An ethical question packed with a punch: if you knew someone was cheating on their spouse would you tell that person? Truth can be painful to hear, but it is brutal to deliver to a friend, your boss’s spouse, a neighbour, a family member, to anyone.
A thankless position to be in, but I wish someone had told me. Dozens of people had first-hand knowledge for years about my ex’s chronic infidelity. Some knew me, others didn’t. But they sure knew of me. Any one of them could have used facts and sent me an anonymous note or made a call. Family members actually knew and could have told me, which is especially sad. It would have been a gift, jolting me out of the state of denial that I’d apparently taken up residence in almost from the day I married. As far as I’m concerned, everyone who chose not to tell me walked away from the scene of a wreck and that wreck, unbeknownst to me, was my life.

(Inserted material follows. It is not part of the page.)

First-principles data

At the r²SCAN level, SiGe (P-3m1) shows an arithmetic mean of the Voigt and Reuss shear moduli of 62.55 GPa, a VRH-averaged elastic modulus E of 150.7 GPa, an elastic stiffness constant C11 of 176.8 GPa, an elastic stiffness constant C12 of 46.84 GPa and an elastic stiffness constant C13 of 30.68 GPa.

The very act of denial is self-victimisation. But it’s only after you have the information that you can stop whoever is doing it to you and what you are doing to yourself as a consequence. (My ex worked 300 miles away, so it was denial by distance in my case. But only up to a point.) Nothing was worth the years that I allowed him to convince me I was crazy for questioning him while I raised our children, washed his underwear, and sent his mother letters praising him for being such a wonderful husband and father. Someone stepping out of their comfort zone, providing some key facts would have been all I needed to confirm what I was hesitant to face up to.